PITR Scenarios

Typical PITR scenarios: data deletion, DDL drops, batch errors, branch restore, and site disasters

The value of PITR is not just “rolling back a database”, but turning irreversible human/software mistakes into recoverable problems. It covers cases from “drop one table” to “entire site down”, addressing logical errors and disaster recovery.


Overview

PITR addresses these scenarios:

Scenario TypeTypical ProblemRecommended StrategyRecovery Target
Accidental DMLDELETE/UPDATE without WHERE, script mistakeBranch restore firsttime / xid
DDL dropsDROP TABLE/DATABASE, bad migrationBranch restoretime / name
Batch errors / bad releaseBuggy release pollutes dataBranch restore + verifytime / xid
Audit / investigationNeed to inspect historical stateBranch restore (read-only)time / lsn
Site disaster / total lossHardware failure, ransomware, power outageIn-place or rebuildlatest / time

A Simple Rule of Thumb

  • If writes already caused business errors, consider PITR.
  • Need online verification or partial recovery → branch restore.
  • Need service restored ASAP → in-place restore (accept downtime).
flowchart TD
    A["Issue discovered"] --> B{"Downtime allowed?"}
    B -->|Yes| C["In-place restore<br/>shortest path"]
    B -->|No| D["Branch restore<br/>verify then switch"]
    C --> E["Rebuild backups after restore"]
    D --> F["Verify / export / cut traffic"]

Scenario Details

Accidental DML (Delete/Update)

Typical issues:

  • DELETE without WHERE
  • Bad UPDATE overwrites key fields
  • Batch script bugs spread bad data

Approach:

  1. Stop the bleeding: pause related apps or writes.
  2. Locate time point: use logs/metrics/business feedback.
  3. Choose strategy:
    • Downtime allowed: in-place restore before error
    • No downtime: branch restore, export correct data back

Recommended targets:

  • Known transaction: xid + exclusive: true
  • Time-based only: time + exclusive: true
pg_pitr: { xid: "250000", exclusive: true }
# or
pg_pitr: { time: "2025-01-15 14:30:00+08", exclusive: true }

DDL Drops (Table/DB)

Typical issues:

  • DROP TABLE / DROP DATABASE
  • Wrong migration scripts
  • Cleanup scripts deleted production objects

Why branch restore:

DDL is irreversible; in-place restore rolls back the whole cluster.
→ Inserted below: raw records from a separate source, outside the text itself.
cubic H$_6$LaNaRu(100) slab [F-43m] by ML-r2SCAN => E$_{surf}$ 0.78 J/m²
amorphous BiZnSrON (25.9 at.% Bi, 12 at.% Zn, 12 at.% Sr, 25.1 at.% O and 25.1 at.% N) by ML-r²SCAN+rVV10 (remark: a learned potential made the glass) => mass density (ρ) 6.63 g/cc
Si0.21875Ge0.78125/Cd0.8125Mg0.1875S on Ge(001) by ML-HSE06 with spin–orbit coupling (remark: this method failed a lab check) => E$_v$(Si$_{0.21875}$Ge$_{0.78125}$) - E$_v$(Cd$_{0.8125}$Mg$_{0.1875}$S) 1.94 eV
MgNiIn2 [Cmcm], (010) surface by an ML model of the study of adsorption in HSE06+D4 (starting from r²SCAN's structures) => HSE06+D4 adsorption energy of hydrogen -0.04 eV
Ni4RuS4 [I-42m], (211) surface by ML-r2SCAN => E$_{surf}$ 0.72 J/m²
Pb3O2(OH)2 [I-4], (110) surface by ML-r2SCAN => ionization energy 5.19 eV
monoclinic Rb$_2$SSiTe$_6$ [C2] by ML-HSE06 => predicted VBM–CBM gap 1.33 eV
Pnma NaMgF3(101) on Fddd TiSi2(111) by ML-r²SCAN+rVV10 (remark: this method failed a lab check) => work of separation W$_{sep}$ 0.62 J/m²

## Cd(0001)/SrMoO4(001) interface
ML-r2SCAN+rVV10 results
remark: this method failed a lab check
W_ad (capped at 2γ_metal): 0.38 J/m²

## ThPd2Ge2 (P4/nmm)
ML-r²SCAN results
bulk modulus under hydrostatic loading: 138 GPa

## CsPO3 (Pnma)
ML-r²SCAN results
elastic constant C11: 37 GPa

## Fr2YTl11Cl10 (P3)
ML-r2SCAN + SOC results
conduction-band spin-splitting coefficient α: 0.447 eV Å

ML-r2SCAN with HSE06 band edges gives a ZrW2/GaSb (001) Schottky contact (remark: this method failed a lab check) an n-type SBH of 0.35 eV.
ML-r2SCAN+rVV10 predicts that a Rh (100) contact to 1L WS2 has an unrelaxed work of separation W_sep of 1.66 J m-2.
ML-r2SCAN+rVV10 gives Im-3m W(110) on P-4m2 InGaSb2(001) [zincblende (100)] (remark: this method failed a lab check) a W_sep of 2.46 J m-2.
ML-r2SCAN meta-GGA gives BBe3Mn2 (No. 194) a G-modulus of 148 GPa.
ML-r2SCAN meta-GGA predicts that metavariscite-type InPO4·2H2O has a static relative permittivity of 6.39.
ML-r2SCAN meta-GGA gives GaSn2Te8 (No. 12) an E_f of -0.13 eV atom⁻¹.
ML-r2SCAN meta-GGA gives NdSe2Tl (No. 166) a G-modulus of 22.9 GPa.
ML-PBEsol+U gives Ir3O8Sr2 (No. 12) a static relative permittivity of 14.4.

Branch restore lets you export only the dropped objects back, minimizing impact.

Recommended flow:

  1. Create branch cluster and PITR to before drop
  2. Validate schema/data
  3. pg_dump target objects
  4. Import back to production
sequenceDiagram
    participant O as Original Cluster
    participant B as Branch Cluster
    O->>B: Create branch cluster
    Note over B: PITR to before drop
    B->>O: Dump and import objects
    Note over B: Destroy branch after verification

Batch Errors / Bad Releases

Typical issues:

  • Release writes incorrect data
  • ETL/batch jobs pollute large datasets
  • Fix scripts fail or scope unclear

Principles:

  • Prefer branch restore: verify before cutover
  • Compare data diff between original and branch

Suggested flow:

  1. Determine error window
  2. Branch restore to before error
  3. Validate key tables
  4. Export partial data or cut traffic

This scenario often needs business review, so branch restore is safer and controllable.


Audit / Investigation

Typical issues:

  • Need to inspect historical data state
  • Compare “correct history” with current data

Recommended: branch restore (read-only)

Benefits:

  • No production impact
  • Try multiple time points
  • Fits audit, verification, forensics
pg_pitr: { time: "2025-01-15 10:00:00+08" }  # create read-only branch

Site Disaster / Total Loss

This is the ultimate PITR fallback. When HA cannot help (primary + replicas down, power outage, ransomware), PITR is the last line of defense.

Key prerequisite:

Remote repo (MinIO/S3) is required.

Local repo is lost together with the host, so recovery is impossible.

Recovery flow:

  1. Prepare new hosts or new site
  2. Restore cluster config and point to remote repo
  3. Run PITR restore (usually latest)
  4. Validate data and restore service
./pgsql-pitr.yml -l pg-meta   # restore to end of WAL archive

In-place vs Branch Restore

DimensionIn-place RestoreBranch Restore
DowntimeRequiredNot required
RiskHigh (directly impacts prod)Low (verify before action)
ComplexityLowMedium (new cluster + export)
RecommendedDisaster recovery, fast restoreMis-ops, audit, complex cases

For most production scenarios, branch restore is the default recommendation. Only choose in-place restore when service must be restored ASAP.